Problem description
Decide whether each statement agrees with the text on Knex below, answering yes or no and quoting the deciding words: (a) the SQL that Knex produces is tailored to the dialect; (b) only the CLI uses knexfile.js; (c) rows come back in the form of a Promise.
(Beginning of Passage provided)
SQLite	`better-sqlite3`	WiseLibs/better-sqlite3
MSSQL	`mssql`	tediousjs/tedious
Oracle	`oracledb`	oracle/node-oracledb
CockroachDB	`cockroachdb`	via `pg`

The thirty-second tour

// db.js
const knex = require('knex')({
  client: 'pg',
  connection: process.env.DATABASE_URL,
  pool: { min: 2, max: 10 }
});

// run any query
const users = await knex('users')
  .select('id', 'name', 'email')
  .where('active', true)
  .orderBy('created_at', 'desc')
  .limit(20);

console.log(users);
await knex.destroy();   // close the pool on shutdown

What happens behind the scenes

Knex compiles the chain into dialect-specific SQL
Bindings stay separate — the driver parameterises them
Pool checks out a connection (or queues)
Driver sends prepared statement; rows return as a Promise
Connection returns to the pool

knexfile.js & Environments

The knexfile.js is the canonical config — consumed by the CLI for migrations and seeds, and re-used by app code via require('./knexfile'). One file, one config per environment.
(End of Passage provided)
(Beginning of Exercise data)
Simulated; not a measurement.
{"formula": "La7Sb", "space_group": "Fm-3m", "property": "orbital make-up of the electronic states", "method": {"name": "r²SCAN, with Löwdin's projections of the states", "program": "our DFT code", "known_error": "In our tests on 61 crystals, our DFT code and VASP agreed within 0.05 eV on a centre and 1 point on a share nine times in ten, but another choice of orbitals often changes a share by 10 to 60% of itself, and typically moves a centre by 0.1 eV, or by 0.3 for an early metal's d and 0.7 for a metal's p."}, "notes": ["Our DFT code projects the states on free atoms' orbitals, made orthogonal by Löwdin's method, and our own script averages over energy, so counts and shares are approximate.", "A shell's centre is the mean energy of the middle 80% of its filled states, over all its element's atoms, and its marks are the means around their 10% and 90% points. Its count includes its share of the bonds, so a formally empty shell has one too.", "Energies are from the Fermi level, and states are counted down to −12 eV, or −17 for La 5d, Sb 5s and Sb 5p. A shell may have gaps between its marks, so its centre is a mean and needn't be a level. Weight in a distant band can pull a mark far out, and the centre too.", "Densities of states are of both spins, and are converged to about 5%, except beside narrow peaks and in dips. Those at the Fermi level are averaged over about 0.1 eV, so beside a steep edge they take in its tail.", "The rest of the states lies in shells that aren't named, such as most elements' outer s, or in no orbital, as between the atoms. Most metals' empty p shells aren't projected on, so their neighbours' counts and shares take in part of that weight.", "The d shell of La is wide enough to take in part of the neighbours' states, so its weight in the filled states and at the Fermi level can be too high.", "The f shell of La is empty in the free atom, so its count is mixed in from other states, and its weight in the filled states and at the Fermi level depends much on the projection.", "These states are calculated without spin–orbit coupling, which would split Sb 5p."], "values": {"filled_shells": {"La 5d": {"electrons_per_atom": 2.3, "centre_eV": -1.02, "lower_mark_eV": -2.8, "upper_mark_eV": -0.2}, "La 4f": {"electrons_per_atom": 0.1, "centre_eV": -0.69, "lower_mark_eV": -1.9, "upper_mark_eV": -0.1}, "Sb 5s": {"electrons_per_atom": 1.5, "centre_eV": -9.15, "lower_mark_eV": -9.3, "upper_mark_eV": -9.1}, "Sb 5p": {"electrons_per_atom": 3.6, "centre_eV": -2.55, "lower_mark_eV": -3.2, "upper_mark_eV": -1.4}}, "states_at_the_fermi_level_per_eV_per_atom": 0.97, "mean_states_per_eV_per_atom_in_ranges_from_the_fermi_level": {"−1.5 to 0 eV": 1.29, "−0.3 to 0 eV": 1.25, "0 to 0.3 eV": 1.23, "0 to 1.5 eV": 1.36}, "shares_at_the_fermi_level_percent": {"La 5d": 80, "La 4f": 9, "Sb 5p": 2, "the rest": 9}, "states_at_the_fermi_level_per_eV_per_atom_of_its_element": {"La 5d": 0.89, "La 4f": 0.098, "Sb 5s": 0.005, "Sb 5p": 0.18}}, "structure": {"cell": {"a": 10.218}, "sites": [["La", "4a", 0, 0, 0], ["La", "24d", 0, 0.25, 0.25], ["Sb", "4b", 0.5, 0.5, 0.5]], "relaxed_in": "r²SCAN", "starting_structure": "a calculated one from the Alexandria database"}, "ground_state": {"method": "r²SCAN", "program": "our DFT code", "energy_above_hull_meV_per_atom": 83, "magnetic_order": "none"}, "notes_on_the_results": {"notes": ["Within 1.5 eV of the Fermi level the density of states, per eV and atom and averaged over about 0.1 eV, is highest (1.66) at +0.75 eV. Within 1.5 eV of the Fermi level it is lowest (0.88) at +0.05 eV."]}, "run_times": {"this_property": ["Our DFT code, r²SCAN single point with density of states (8 atoms, 6×6×6 k-mesh, 11×11×11 k-mesh for the density of states): 33 s on 4 vCPUs (AMD EPYC)."]}}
(End of Exercise data)
Expected answer
(a) Yes: "Knex compiles the chain into dialect-specific SQL".
(b) No: "re-used by app code via require('./knexfile')".
(c) Yes: "rows return as a Promise".